Top of Passage for review

The following is not an introduction to the topic, so we recommend the reader to also look at the paper to understand the points made here.

In [1]:
import numpy as np
import matplotlib.pyplot as plt
In [2]:
from sklearn_pandas import DataFrameMapper
from sklearn.preprocessing import StandardScaler
import torch
import torchtuples as tt
from pycox.datasets import sac_admin5
from pycox.models import LogisticHazard, BCESurv
from pycox.evaluation import EvalSurv
In [3]:
np.random.seed(1234)
_ = torch.manual_seed(1234)
In [4]:
df_train = sac_admin5.read_df()
df_test = df_train.sample(frac=0.4)
df_train = df_train.drop(df_test.index)
df_val = df_train.sample(frac=1/3)
df_train = df_train.drop(df_val.index)
In [5]:
tt.tuplefy(df_train, df_val, df_test).lens()
Out[5]:
(20000, 10000, 20000)

Feature transforms

The dataset has covariates: x0, ..., x23, and we will standardize all covariates. Here we use the sklearn_pandas.DataFrameMapper to make feature mappers, but this has nothing to do the the pycox package.

In [6]:
def preprocess(df_train, df_val, df_test, n_durations=50):
    cols = list(df_train.columns.drop(['duration', 'event', 'duration_true', 'event_true', 'censoring_true']))

    x_mapper = DataFrameMapper([([col], StandardScaler()) for col in cols])
    x_train = x_mapper.fit_transform(df_train).astype('float32')
    x_val = x_mapper.transform(df_val).astype('float32')
    x_test = x_mapper.transform(df_test).astype('float32')

Bottom of Passage for review

- **Action item**:
Decide whether each statement agrees with the notebook excerpt on the sac_admin5 dataset. Answer yes or no for each, and quote the exact words that settle it.
(a) Only some of the covariates will be standardized.
(b) The text is meant as an introduction to the topic.
(c) Readers are advised to look at the paper as well.

Top of Records supplied

Formula, Space group, System, Theory, Migration energy [eV]
Cr₂SeS₂, No. 71, "V_S migration, ion charge: -2, path: the easiest", ML-HSE06 on a learned potential's paths, 1.81
Sr6Mg9PdRh3Au2, C2/m, "Mg migration by the vacancy mechanism, path: the easiest", ML-r2SCAN on a learned potential's paths, 0.90
WNaS₄, No. 3, "V_Na migration, ion charge: 1, path: the easiest", ML-HSE06 on a learned potential's paths, 0.55
Cr₂Tl₂O₇, No. 2, "V_Tl migration, ion charge: 1, path: the easiest", ML-HSE06 on a learned potential's paths, 0.51
IrCoCr₂, No. 139, "Irᵢ migration, path: the easiest", ML-r2SCAN on a learned potential's paths, 0.82
Mg6CoMnO8, P1, "O migration by the vacancy mechanism, charge: -2, path: the easiest", ML-HSE06 on a learned potential's paths, 2.02
Mn2As2O7, C2/m, "Mn migration by the vacancy mechanism, charge: 2, path: the easiest", ML-HSE06 on a learned potential's paths, 1.10
Ru₂Al₂O₇, No. 227, "V_O migration, path: the easiest", ML-r2SCAN on a learned potential's paths, 0.82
Ti6CuP2 in P4_2/n, #86
functional: ML-PBEsol
electrical resistivity at 300 K: 77 micro-ohm cm

Ra4PNSe in Cmcm, #63
functional: ML-r2SCAN
conduction-band effective mass: 0.32 m0

K6MnTe4 in P6_3mc, #186
functional: ML-r2SCAN+rVV10 and HSE06
clamped-ion dielectric permittivity ε(∞): 3.82

amorphous Si22Te43Se35
functional: ML-r2SCAN+rVV10
remark: a learned potential made the glass
density: 4.30 g cm⁻³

Formula	Theory	Remark	n-type Schottky barrier [eV]
c-BN(001)–VSn2 interface	ML-r2SCAN with HSE06 band edges	this method failed a lab check	2.92
GaN(000-1)–ErH2 interface	ML-r2SCAN with HSE06 band edges	this method failed a lab check; 4f levels left out	0.31
H-terminated diamond(001)–TiOs interface	ML-r2SCAN with HSE06 band edges	this method failed a lab check	4.65
InGaP2(110)–TaV2 interface	ML-r2SCAN with HSE06 band edges	this method failed a lab check	0.86
3C-SiC(110)–MgY interface	ML-r2SCAN with HSE06 band edges	this method failed a lab check	0.62
HfMo2 on diamond(110)	ML-r2SCAN with HSE06 band edges	this method failed a lab check	4.28
Si(111)–Ni2B interface, with Sn segregated at the interface	ML-r2SCAN with HSE06 band edges	this method failed a lab check	0.51
SiGe(110)–Hf5Ga3 interface	ML-r2SCAN with HSE06 band edges	this method failed a lab check	0.55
A fitted model's guesses for known or invented materials (not calculations)

With ML-r2SCAN meta-GGA, we obtain for the amorphous SiO2/HfO2 interface modified by an oxide layer of 75 at.% Te and 25 at.% Cs on a cation basis (remark: a learned potential made the glass; this method failed a lab check; the HfO2 is largely crystalline) a threshold voltage shift of -1.27 V.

Estimates, from a fitted model

Columns: ML-estimated electrical resistivity [μΩ cm]; ML-estimated bulk modulus [GPa]
Eu0.95Ru0.8Ni3.2Sb12 | 141 80
Ru0.96Rh0.04 | 9.5 320
MnSb2 (Pnnm) | 116 52
Mo2AlC | 44.8 210
ZrEuSi (Pnma) | 197 60
Co3Te4 | 153 73
K2RbGe17 | 118 50
ErNi2N2C | 103 180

Crystal  Space group  Case  Theory  Remark  Result
a-B49C6N27Si18 (2.618 g/cc)  -  -  ML-r²SCAN+rVV10  a learned potential made the glass  Young's modulus E 255 GPa
a-Hf0.7Sc0.3O1.59N0.18/GaN interface  -  -  ML-r²SCAN with hybrid band edges  a learned potential made the glass; this method failed a lab check  electron barrier from GaN into Hf0.7Sc0.3O1.59N0.18 1.55 eV
a-H40B25W24N11 (1.856 g/cc)  -  -  ML-r²SCAN+rVV10  a learned potential made the glass  energy of formation from the elements -0.05 eV/atom
KTlSr2Cl6  R3  Hg on Tl's site, in the growth that favours it most  ML-r²SCAN+rVV10 with HSE06 band edges  further charges may be stable  E_form (E_F at midgap) 1.06 eV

SrMg14NiO16 (No. 8) by ML-hybrid DFT (HSE06) -> predicted band-gap energy 4.59 eV
AgGa4S7 (No. 31) by ML-hybrid DFT (HSE06) -> predicted band-gap energy 0.13 eV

Bottom of Records supplied

- **Exercise output**:
(a) No: "we will standardize all covariates"
(b) No: "The following is not an introduction to the topic"
(c) Yes: "we recommend the reader to also look at the paper"